#### What is needed
What is needed is an exact copy of all the lines below.

#### Supplied material
Computed values

orthorhombic GeSeS [#59]; r2SCAN+rVV10 with independent particles and r2SCAN+rVV10's gap; ion-clamped dielectric constant within the independent-particle approximation (IPA): 7.34; spread of the absorption onset energy E_onset between polarisations: 0.95 eV
tetragonal Ti3Mo2Zn [#123]; r2SCAN; magnetic moment per atom: 0.00 μB/atom
orthorhombic ZnPd2AuO6 [#65]; r2SCAN; ρ: 8.31 g cm⁻³; energy relative to competing phases: 28 meV per atom; cohesive energy per atom: 3.65 eV atom⁻¹; density of states at the Fermi energy: 0.25 per eV per atom
triclinic BaSeS [#2]; r2SCAN+rVV10; ΔEf: -1.66 eV atom⁻¹
orthorhombic LuYS3 [#62]; r2SCAN; volume: 21.0 Å3/atom
MgAg2Sb [Cmcm]; r2SCAN; computed band-gap energy: 0.00 eV
Rb2Br3ClF2 [P4mm]; r2SCAN; magnetic moment per atom: 0.00 μB/atom
monoclinic InTiTaO6 [#14]; HSE06; volume: 11.4 Å3/atom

Calculations on WO3 in P4/nmm with PET-MAD-S 1.6 (machine-learned potential) (remark: without LO-TO splitting) yield a highest zone-center phonon frequency of 1023 cm⁻¹. With r²SCAN, we obtain for SrCaHf2O6 in I-42m (ε_biax = -2.4% in the (001) plane) an energy relative to the unstrained cell of 15.96 meV/atom and a mean in-plane stress, positive in tension of -8.315 GPa. With MACE-MPA-0 (machine-learned potential), we obtain for Cd3SiS in P3m1 (remark: doubtful: it relaxed to a cell whose proportions differ from the given one's by over 8%) a formation energy of 0.09 eV per atom. Calculations on InGa5P6 in Cm with PET-MAD-S 1.6 (machine-learned potential) yield a lowest optical phonon at the zone centre (negative if imaginary) of 65.35 cm⁻¹. With r²SCAN, we obtain for HfTa in P-3m1 a formation energy of 0.27 eV per atom. With PET-OMat-S (machine-learned potential), we obtain for Pt3Ni3Sb2 in P-4m2 a volume of 15.1 Å³ per atom. With rigid-ion Morse (force field), we obtain for Ba2ZrTiO6 in Pmm2 (+0.75% uniaxial strain along [001]) (remark: doubtful) an energy relative to the unstrained cell of 0.606 meV/atom and a uniaxial stress, positive in tension of 1.853 GPa. With PET-MAD-S 1.6 (machine-learned potential), we obtain for zinc-blende indium monophosphide in F-43m (ε_biax = -1.2% in the (110) plane) an energy relative to the unstrained cell of 2.845 meV/atom and a mean in-plane stress, positive in tension of -1.493 GPa. With PET-OMat-S+D3(BJ) (machine-learned potential), we obtain for Sn3Ge3N8 in Pm (remark: without LO-TO splitting) a highest zone-center phonon frequency of 843 cm⁻¹. With DFT-LDA, we obtain for Pb2AlTaO6 in P4/mmm a volume of 11.8 Å³ per atom. With r²SCAN, we obtain for Co3Pt2Cu3 in P4mm (ε_biax = -1% in the (001) plane) a theoretical band gap of 0.00 eV. With GGA-PBE, we obtain for GaAlNP in P3m1 (+4.5% shear deformation between [11-20] and [1-100]) an energy relative to the unstrained cell of 5.668 meV/atom and a shear stress of 2.751 GPa. Calculations on B1 calcium monoselenide with DFT-LDA (remark: without LO-TO splitting) yield a highest zone-center phonon frequency of 191 cm⁻¹. Measurements on it find a highest zone-centre phonon of 168 cm⁻¹ (single crystal, infrared reflection). With HSE03, we obtain for a sheet of Pb2SSe a theoretical band gap of 1.66 eV. Calculations on LT-TiPtGe with rSCAN yield a bulk modulus of 171 GPa. Calculations on MnP-type nickel monosilicide in Pnma (+2.4% [001] uniaxial strain) with r²SCAN (remark: without LO-TO splitting) yield a highest zone-center phonon frequency of 415 cm⁻¹. Measurements on NiSi (Pnma) find a highest zone-centre phonon of 398 cm⁻¹ (film, Raman scattering at room temperature).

#### Solution to the problem
Computed values

orthorhombic GeSeS [#59]; r2SCAN+rVV10 with independent particles and r2SCAN+rVV10's gap; ion-clamped dielectric constant within the independent-particle approximation (IPA): 7.34; spread of the absorption onset energy E_onset between polarisations: 0.95 eV
tetragonal Ti3Mo2Zn [#123]; r2SCAN; magnetic moment per atom: 0.00 μB/atom
orthorhombic ZnPd2AuO6 [#65]; r2SCAN; ρ: 8.31 g cm⁻³; energy relative to competing phases: 28 meV per atom; cohesive energy per atom: 3.65 eV atom⁻¹; density of states at the Fermi energy: 0.25 per eV per atom
triclinic BaSeS [#2]; r2SCAN+rVV10; ΔEf: -1.66 eV atom⁻¹
orthorhombic LuYS3 [#62]; r2SCAN; volume: 21.0 Å3/atom
MgAg2Sb [Cmcm]; r2SCAN; computed band-gap energy: 0.00 eV
Rb2Br3ClF2 [P4mm]; r2SCAN; magnetic moment per atom: 0.00 μB/atom
monoclinic InTiTaO6 [#14]; HSE06; volume: 11.4 Å3/atom

Calculations on WO3 in P4/nmm with PET-MAD-S 1.6 (machine-learned potential) (remark: without LO-TO splitting) yield a highest zone-center phonon frequency of 1023 cm⁻¹. With r²SCAN, we obtain for SrCaHf2O6 in I-42m (ε_biax = -2.4% in the (001) plane) an energy relative to the unstrained cell of 15.96 meV/atom and a mean in-plane stress, positive in tension of -8.315 GPa. With MACE-MPA-0 (machine-learned potential), we obtain for Cd3SiS in P3m1 (remark: doubtful: it relaxed to a cell whose proportions differ from the given one's by over 8%) a formation energy of 0.09 eV per atom. Calculations on InGa5P6 in Cm with PET-MAD-S 1.6 (machine-learned potential) yield a lowest optical phonon at the zone centre (negative if imaginary) of 65.35 cm⁻¹. With r²SCAN, we obtain for HfTa in P-3m1 a formation energy of 0.27 eV per atom. With PET-OMat-S (machine-learned potential), we obtain for Pt3Ni3Sb2 in P-4m2 a volume of 15.1 Å³ per atom. With rigid-ion Morse (force field), we obtain for Ba2ZrTiO6 in Pmm2 (+0.75% uniaxial strain along [001]) (remark: doubtful) an energy relative to the unstrained cell of 0.606 meV/atom and a uniaxial stress, positive in tension of 1.853 GPa. With PET-MAD-S 1.6 (machine-learned potential), we obtain for zinc-blende indium monophosphide in F-43m (ε_biax = -1.2% in the (110) plane) an energy relative to the unstrained cell of 2.845 meV/atom and a mean in-plane stress, positive in tension of -1.493 GPa. With PET-OMat-S+D3(BJ) (machine-learned potential), we obtain for Sn3Ge3N8 in Pm (remark: without LO-TO splitting) a highest zone-center phonon frequency of 843 cm⁻¹. With DFT-LDA, we obtain for Pb2AlTaO6 in P4/mmm a volume of 11.8 Å³ per atom. With r²SCAN, we obtain for Co3Pt2Cu3 in P4mm (ε_biax = -1% in the (001) plane) a theoretical band gap of 0.00 eV. With GGA-PBE, we obtain for GaAlNP in P3m1 (+4.5% shear deformation between [11-20] and [1-100]) an energy relative to the unstrained cell of 5.668 meV/atom and a shear stress of 2.751 GPa. Calculations on B1 calcium monoselenide with DFT-LDA (remark: without LO-TO splitting) yield a highest zone-center phonon frequency of 191 cm⁻¹. Measurements on it find a highest zone-centre phonon of 168 cm⁻¹ (single crystal, infrared reflection). With HSE03, we obtain for a sheet of Pb2SSe a theoretical band gap of 1.66 eV. Calculations on LT-TiPtGe with rSCAN yield a bulk modulus of 171 GPa. Calculations on MnP-type nickel monosilicide in Pnma (+2.4% [001] uniaxial strain) with r²SCAN (remark: without LO-TO splitting) yield a highest zone-center phonon frequency of 415 cm⁻¹. Measurements on NiSi (Pnma) find a highest zone-centre phonon of 398 cm⁻¹ (film, Raman scattering at room temperature).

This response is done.